Task requirements
Take the entries that follow and return exactly the lines from the one holding "When the reaction" through the one holding "energy 3.02 eV/atom", both included. Nothing else is needed.

▼

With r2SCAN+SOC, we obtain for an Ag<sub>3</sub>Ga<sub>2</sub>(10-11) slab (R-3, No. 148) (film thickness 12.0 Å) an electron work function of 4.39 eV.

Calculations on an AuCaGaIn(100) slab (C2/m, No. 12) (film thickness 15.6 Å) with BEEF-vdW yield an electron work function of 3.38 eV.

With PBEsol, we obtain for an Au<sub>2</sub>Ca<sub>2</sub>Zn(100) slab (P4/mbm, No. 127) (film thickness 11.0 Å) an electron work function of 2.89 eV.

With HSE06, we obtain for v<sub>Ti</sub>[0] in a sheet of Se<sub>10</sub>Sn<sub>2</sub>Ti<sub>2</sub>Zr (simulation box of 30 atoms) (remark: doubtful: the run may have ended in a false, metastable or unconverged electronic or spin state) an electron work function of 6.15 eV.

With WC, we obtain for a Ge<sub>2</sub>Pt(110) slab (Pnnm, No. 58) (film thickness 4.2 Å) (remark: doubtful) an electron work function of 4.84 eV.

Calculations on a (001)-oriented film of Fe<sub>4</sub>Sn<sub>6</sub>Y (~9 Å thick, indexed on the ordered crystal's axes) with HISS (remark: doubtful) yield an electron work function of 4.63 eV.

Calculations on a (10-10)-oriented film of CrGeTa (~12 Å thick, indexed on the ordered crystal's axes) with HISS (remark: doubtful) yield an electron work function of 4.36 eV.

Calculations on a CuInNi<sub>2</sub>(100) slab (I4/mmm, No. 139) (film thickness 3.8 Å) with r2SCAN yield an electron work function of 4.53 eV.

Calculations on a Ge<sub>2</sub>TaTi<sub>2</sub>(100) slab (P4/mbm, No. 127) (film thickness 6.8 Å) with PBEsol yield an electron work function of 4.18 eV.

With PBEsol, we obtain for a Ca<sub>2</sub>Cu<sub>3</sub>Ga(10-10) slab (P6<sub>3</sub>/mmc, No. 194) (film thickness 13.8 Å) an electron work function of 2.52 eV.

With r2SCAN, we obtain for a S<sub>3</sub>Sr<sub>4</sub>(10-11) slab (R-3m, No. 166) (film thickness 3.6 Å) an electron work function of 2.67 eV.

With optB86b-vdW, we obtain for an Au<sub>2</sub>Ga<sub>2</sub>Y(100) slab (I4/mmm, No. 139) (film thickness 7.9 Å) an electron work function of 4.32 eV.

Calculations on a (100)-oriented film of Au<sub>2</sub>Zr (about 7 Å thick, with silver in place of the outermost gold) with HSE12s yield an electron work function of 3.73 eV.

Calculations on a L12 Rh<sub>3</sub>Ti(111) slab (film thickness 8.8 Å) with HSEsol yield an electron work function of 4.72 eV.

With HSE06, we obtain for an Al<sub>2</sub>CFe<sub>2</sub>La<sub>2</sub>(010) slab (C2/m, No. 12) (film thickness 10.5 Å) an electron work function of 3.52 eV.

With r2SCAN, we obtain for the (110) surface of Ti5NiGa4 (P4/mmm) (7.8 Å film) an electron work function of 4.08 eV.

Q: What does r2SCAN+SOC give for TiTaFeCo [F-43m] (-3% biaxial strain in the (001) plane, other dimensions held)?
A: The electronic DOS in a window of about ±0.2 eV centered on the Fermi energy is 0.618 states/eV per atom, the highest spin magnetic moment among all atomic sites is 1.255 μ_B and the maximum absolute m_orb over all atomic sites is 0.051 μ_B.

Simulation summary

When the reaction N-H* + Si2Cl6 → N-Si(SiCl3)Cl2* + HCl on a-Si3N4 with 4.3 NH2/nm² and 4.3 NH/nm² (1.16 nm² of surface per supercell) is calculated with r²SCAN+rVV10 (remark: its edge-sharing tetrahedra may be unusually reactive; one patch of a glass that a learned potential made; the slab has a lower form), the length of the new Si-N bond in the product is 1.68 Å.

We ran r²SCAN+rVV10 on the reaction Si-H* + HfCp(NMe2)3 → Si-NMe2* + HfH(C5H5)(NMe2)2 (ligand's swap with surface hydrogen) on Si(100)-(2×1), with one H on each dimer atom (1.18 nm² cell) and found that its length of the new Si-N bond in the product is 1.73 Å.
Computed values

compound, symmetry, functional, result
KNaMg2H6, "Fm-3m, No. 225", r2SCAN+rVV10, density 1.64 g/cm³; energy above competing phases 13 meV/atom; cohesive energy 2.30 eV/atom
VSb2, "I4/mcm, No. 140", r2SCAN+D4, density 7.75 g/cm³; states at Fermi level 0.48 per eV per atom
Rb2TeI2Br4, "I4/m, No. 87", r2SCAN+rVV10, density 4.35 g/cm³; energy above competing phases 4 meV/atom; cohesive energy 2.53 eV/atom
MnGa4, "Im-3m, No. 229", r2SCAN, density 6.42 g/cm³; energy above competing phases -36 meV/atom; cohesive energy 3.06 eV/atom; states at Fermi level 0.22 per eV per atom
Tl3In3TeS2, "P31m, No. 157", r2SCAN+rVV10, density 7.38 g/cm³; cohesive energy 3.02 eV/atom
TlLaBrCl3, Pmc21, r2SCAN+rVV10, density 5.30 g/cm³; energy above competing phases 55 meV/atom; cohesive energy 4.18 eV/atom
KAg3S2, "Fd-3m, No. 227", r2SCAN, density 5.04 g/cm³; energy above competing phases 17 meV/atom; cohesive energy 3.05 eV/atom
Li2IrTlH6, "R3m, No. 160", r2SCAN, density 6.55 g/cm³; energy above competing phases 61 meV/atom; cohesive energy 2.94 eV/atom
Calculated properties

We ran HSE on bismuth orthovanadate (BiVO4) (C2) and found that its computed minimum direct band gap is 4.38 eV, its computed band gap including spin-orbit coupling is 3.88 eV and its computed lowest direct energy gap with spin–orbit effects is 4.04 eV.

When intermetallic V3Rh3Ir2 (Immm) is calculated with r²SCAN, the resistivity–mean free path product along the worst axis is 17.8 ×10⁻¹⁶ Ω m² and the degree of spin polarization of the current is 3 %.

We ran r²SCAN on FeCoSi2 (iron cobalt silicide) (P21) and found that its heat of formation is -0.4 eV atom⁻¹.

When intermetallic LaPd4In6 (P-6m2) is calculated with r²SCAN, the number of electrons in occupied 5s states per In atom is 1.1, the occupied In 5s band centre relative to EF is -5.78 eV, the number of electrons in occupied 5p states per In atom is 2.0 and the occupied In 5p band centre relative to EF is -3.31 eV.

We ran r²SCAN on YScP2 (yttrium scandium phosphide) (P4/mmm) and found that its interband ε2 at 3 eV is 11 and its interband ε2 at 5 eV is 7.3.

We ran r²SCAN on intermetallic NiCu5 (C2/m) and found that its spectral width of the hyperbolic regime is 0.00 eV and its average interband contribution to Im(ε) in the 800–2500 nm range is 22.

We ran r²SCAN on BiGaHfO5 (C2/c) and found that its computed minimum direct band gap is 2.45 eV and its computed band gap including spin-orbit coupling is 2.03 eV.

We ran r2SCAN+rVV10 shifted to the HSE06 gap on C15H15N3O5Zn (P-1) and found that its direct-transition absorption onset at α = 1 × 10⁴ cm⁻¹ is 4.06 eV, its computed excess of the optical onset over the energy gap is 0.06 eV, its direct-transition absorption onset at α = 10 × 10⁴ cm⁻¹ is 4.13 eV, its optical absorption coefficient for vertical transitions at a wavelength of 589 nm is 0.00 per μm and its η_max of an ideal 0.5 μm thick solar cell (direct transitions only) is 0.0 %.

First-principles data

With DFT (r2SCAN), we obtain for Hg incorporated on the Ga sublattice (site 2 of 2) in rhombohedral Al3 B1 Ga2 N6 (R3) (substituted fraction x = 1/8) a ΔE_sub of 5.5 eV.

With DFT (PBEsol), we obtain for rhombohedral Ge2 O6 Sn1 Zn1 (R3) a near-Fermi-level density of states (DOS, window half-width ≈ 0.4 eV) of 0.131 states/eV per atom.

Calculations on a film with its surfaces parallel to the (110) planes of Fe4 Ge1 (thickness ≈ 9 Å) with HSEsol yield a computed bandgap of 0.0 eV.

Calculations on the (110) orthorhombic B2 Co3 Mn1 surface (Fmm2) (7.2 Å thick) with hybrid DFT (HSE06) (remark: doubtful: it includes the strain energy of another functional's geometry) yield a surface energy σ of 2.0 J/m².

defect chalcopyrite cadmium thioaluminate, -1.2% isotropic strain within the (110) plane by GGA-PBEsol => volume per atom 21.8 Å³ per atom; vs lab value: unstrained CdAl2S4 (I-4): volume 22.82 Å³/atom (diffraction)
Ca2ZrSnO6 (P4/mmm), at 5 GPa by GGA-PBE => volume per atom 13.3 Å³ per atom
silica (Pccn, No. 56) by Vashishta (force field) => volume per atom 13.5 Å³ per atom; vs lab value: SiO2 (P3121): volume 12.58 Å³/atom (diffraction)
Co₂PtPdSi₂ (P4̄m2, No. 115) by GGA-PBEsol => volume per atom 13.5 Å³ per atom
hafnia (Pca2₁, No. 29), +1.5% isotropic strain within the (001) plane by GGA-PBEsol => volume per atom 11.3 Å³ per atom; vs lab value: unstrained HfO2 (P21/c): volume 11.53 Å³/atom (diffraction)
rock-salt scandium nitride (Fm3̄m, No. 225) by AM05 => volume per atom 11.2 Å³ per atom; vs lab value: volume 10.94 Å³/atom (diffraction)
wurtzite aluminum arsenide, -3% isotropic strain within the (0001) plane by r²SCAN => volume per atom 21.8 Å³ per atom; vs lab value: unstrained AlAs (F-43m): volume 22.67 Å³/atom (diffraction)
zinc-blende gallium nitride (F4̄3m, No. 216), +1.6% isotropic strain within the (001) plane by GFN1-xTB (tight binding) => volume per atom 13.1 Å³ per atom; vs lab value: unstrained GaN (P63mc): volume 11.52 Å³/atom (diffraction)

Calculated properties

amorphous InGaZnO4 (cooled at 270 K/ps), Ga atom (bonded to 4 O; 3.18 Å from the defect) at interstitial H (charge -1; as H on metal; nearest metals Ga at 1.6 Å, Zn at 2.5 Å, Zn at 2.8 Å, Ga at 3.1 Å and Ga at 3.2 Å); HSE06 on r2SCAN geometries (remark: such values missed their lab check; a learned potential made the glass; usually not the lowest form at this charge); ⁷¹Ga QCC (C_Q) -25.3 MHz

▲
▼

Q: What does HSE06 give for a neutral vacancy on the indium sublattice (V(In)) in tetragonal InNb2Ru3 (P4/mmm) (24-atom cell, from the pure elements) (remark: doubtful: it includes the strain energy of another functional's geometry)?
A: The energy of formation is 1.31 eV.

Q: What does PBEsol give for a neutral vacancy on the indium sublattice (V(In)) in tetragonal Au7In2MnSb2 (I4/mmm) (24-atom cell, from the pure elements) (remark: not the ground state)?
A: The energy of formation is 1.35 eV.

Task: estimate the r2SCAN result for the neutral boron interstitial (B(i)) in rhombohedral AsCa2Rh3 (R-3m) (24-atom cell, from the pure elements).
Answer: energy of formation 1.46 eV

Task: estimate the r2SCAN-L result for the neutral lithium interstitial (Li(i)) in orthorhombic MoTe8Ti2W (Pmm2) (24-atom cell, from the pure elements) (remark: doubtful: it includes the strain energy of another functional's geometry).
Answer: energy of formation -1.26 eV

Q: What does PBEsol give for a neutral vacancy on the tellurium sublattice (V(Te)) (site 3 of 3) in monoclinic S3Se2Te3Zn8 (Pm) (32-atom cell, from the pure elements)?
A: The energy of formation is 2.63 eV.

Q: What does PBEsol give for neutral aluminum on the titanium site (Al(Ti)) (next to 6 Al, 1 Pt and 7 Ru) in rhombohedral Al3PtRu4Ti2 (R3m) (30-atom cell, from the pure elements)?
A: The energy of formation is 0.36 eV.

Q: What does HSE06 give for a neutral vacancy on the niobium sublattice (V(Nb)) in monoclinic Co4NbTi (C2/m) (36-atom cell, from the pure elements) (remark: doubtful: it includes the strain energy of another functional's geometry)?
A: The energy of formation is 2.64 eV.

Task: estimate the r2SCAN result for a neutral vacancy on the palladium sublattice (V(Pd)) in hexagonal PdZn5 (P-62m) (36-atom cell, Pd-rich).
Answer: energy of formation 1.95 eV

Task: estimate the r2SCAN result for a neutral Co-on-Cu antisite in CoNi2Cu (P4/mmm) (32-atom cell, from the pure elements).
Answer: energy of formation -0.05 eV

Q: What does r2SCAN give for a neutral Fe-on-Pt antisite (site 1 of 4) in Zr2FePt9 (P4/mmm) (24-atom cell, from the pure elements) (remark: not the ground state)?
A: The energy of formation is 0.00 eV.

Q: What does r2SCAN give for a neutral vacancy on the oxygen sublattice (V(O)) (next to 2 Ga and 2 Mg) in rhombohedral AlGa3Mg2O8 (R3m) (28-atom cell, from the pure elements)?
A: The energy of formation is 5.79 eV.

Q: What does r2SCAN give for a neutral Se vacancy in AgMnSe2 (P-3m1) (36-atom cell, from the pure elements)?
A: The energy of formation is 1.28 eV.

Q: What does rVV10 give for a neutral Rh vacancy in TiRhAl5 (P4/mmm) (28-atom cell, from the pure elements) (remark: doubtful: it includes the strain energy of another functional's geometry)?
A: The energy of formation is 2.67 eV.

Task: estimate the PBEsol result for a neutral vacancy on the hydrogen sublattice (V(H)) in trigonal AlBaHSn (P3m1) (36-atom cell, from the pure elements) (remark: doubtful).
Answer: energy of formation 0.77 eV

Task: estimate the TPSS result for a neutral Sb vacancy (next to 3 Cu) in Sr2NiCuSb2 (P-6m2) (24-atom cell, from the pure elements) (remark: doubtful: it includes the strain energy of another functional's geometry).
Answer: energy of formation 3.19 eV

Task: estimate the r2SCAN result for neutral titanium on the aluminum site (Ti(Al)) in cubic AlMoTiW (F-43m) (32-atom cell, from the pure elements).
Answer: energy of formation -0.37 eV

▲
▼

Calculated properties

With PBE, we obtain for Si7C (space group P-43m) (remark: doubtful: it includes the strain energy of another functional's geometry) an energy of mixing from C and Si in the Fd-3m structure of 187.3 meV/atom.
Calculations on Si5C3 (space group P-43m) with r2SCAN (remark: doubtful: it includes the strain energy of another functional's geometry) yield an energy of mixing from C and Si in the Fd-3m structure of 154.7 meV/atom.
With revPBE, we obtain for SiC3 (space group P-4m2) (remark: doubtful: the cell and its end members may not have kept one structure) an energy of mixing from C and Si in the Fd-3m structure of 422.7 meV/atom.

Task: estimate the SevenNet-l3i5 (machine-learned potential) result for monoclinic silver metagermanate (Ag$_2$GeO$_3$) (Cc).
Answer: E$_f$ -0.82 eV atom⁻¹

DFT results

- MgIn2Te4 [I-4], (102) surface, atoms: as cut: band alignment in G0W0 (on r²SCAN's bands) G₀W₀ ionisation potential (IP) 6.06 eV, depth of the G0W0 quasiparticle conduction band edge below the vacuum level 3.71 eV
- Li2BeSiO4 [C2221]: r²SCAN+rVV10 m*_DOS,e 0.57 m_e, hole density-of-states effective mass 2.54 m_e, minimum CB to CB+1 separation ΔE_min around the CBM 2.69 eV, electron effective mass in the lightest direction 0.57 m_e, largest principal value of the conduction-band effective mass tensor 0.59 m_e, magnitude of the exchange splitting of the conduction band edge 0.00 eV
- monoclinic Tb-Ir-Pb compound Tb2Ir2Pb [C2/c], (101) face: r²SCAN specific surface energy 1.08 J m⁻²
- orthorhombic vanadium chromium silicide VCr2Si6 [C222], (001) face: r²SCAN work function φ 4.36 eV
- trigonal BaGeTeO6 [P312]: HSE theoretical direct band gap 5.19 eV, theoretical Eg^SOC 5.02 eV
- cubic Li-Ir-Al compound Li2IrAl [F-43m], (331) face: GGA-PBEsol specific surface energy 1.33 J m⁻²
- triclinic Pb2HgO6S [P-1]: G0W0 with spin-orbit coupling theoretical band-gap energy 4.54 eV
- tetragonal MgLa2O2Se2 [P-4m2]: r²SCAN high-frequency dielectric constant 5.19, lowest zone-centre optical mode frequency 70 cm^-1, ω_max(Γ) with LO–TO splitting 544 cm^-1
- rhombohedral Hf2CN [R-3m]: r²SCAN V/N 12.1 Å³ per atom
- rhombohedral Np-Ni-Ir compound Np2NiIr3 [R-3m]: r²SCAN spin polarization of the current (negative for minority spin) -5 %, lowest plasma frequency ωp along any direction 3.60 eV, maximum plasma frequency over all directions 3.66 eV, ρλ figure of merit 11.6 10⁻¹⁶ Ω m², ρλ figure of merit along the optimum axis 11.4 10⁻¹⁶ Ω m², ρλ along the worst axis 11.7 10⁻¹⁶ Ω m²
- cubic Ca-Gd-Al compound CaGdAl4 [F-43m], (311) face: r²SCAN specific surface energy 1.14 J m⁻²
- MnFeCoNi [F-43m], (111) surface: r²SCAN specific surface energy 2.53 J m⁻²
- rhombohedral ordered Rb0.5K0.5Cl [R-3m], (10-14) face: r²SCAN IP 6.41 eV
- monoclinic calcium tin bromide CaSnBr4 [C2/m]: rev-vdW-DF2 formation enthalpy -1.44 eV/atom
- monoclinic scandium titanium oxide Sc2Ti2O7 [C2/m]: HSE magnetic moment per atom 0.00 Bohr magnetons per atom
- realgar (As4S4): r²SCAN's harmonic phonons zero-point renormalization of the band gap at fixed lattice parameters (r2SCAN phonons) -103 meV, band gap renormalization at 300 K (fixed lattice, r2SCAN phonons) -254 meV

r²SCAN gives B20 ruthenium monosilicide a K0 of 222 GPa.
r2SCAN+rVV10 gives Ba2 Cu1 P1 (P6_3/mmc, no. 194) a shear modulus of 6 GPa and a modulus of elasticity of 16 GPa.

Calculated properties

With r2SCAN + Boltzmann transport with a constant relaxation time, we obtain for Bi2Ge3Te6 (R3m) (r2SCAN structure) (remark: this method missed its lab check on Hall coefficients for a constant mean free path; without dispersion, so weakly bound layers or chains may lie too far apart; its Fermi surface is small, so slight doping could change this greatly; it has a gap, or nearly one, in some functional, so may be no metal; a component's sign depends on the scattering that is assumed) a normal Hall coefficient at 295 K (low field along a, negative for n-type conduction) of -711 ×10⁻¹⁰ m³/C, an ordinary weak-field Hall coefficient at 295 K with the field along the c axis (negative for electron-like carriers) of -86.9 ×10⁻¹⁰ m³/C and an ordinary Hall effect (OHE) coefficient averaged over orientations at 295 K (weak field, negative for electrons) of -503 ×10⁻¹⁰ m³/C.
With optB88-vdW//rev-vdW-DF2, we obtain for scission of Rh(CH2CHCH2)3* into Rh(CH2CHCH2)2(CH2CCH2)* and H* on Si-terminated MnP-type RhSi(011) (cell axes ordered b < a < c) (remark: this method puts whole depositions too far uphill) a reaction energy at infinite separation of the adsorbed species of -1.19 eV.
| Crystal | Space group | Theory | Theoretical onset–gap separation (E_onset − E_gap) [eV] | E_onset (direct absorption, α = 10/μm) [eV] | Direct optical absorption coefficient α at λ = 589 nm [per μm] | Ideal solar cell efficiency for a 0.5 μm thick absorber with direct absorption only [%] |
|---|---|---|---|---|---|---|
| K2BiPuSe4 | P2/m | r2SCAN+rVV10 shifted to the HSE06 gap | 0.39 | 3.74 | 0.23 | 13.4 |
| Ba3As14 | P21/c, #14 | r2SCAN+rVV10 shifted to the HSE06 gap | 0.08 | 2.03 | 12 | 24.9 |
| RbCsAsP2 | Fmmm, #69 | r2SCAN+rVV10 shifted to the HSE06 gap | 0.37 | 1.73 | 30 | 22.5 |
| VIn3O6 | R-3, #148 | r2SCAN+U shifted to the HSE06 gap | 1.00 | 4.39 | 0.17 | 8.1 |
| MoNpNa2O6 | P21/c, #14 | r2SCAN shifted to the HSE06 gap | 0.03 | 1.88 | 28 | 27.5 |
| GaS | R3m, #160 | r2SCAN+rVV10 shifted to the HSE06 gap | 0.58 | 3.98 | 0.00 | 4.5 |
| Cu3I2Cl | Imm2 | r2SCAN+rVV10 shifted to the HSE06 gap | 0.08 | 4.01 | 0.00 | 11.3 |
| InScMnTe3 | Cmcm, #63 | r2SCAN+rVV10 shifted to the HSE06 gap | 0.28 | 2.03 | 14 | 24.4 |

▲

Answer for this exercise
When the reaction N-H* + Si2Cl6 → N-Si(SiCl3)Cl2* + HCl on a-Si3N4 with 4.3 NH2/nm² and 4.3 NH/nm² (1.16 nm² of surface per supercell) is calculated with r²SCAN+rVV10 (remark: its edge-sharing tetrahedra may be unusually reactive; one patch of a glass that a learned potential made; the slab has a lower form), the length of the new Si-N bond in the product is 1.68 Å.

We ran r²SCAN+rVV10 on the reaction Si-H* + HfCp(NMe2)3 → Si-NMe2* + HfH(C5H5)(NMe2)2 (ligand's swap with surface hydrogen) on Si(100)-(2×1), with one H on each dimer atom (1.18 nm² cell) and found that its length of the new Si-N bond in the product is 1.73 Å.
Computed values

compound, symmetry, functional, result
KNaMg2H6, "Fm-3m, No. 225", r2SCAN+rVV10, density 1.64 g/cm³; energy above competing phases 13 meV/atom; cohesive energy 2.30 eV/atom
VSb2, "I4/mcm, No. 140", r2SCAN+D4, density 7.75 g/cm³; states at Fermi level 0.48 per eV per atom
Rb2TeI2Br4, "I4/m, No. 87", r2SCAN+rVV10, density 4.35 g/cm³; energy above competing phases 4 meV/atom; cohesive energy 2.53 eV/atom
MnGa4, "Im-3m, No. 229", r2SCAN, density 6.42 g/cm³; energy above competing phases -36 meV/atom; cohesive energy 3.06 eV/atom; states at Fermi level 0.22 per eV per atom
Tl3In3TeS2, "P31m, No. 157", r2SCAN+rVV10, density 7.38 g/cm³; cohesive energy 3.02 eV/atom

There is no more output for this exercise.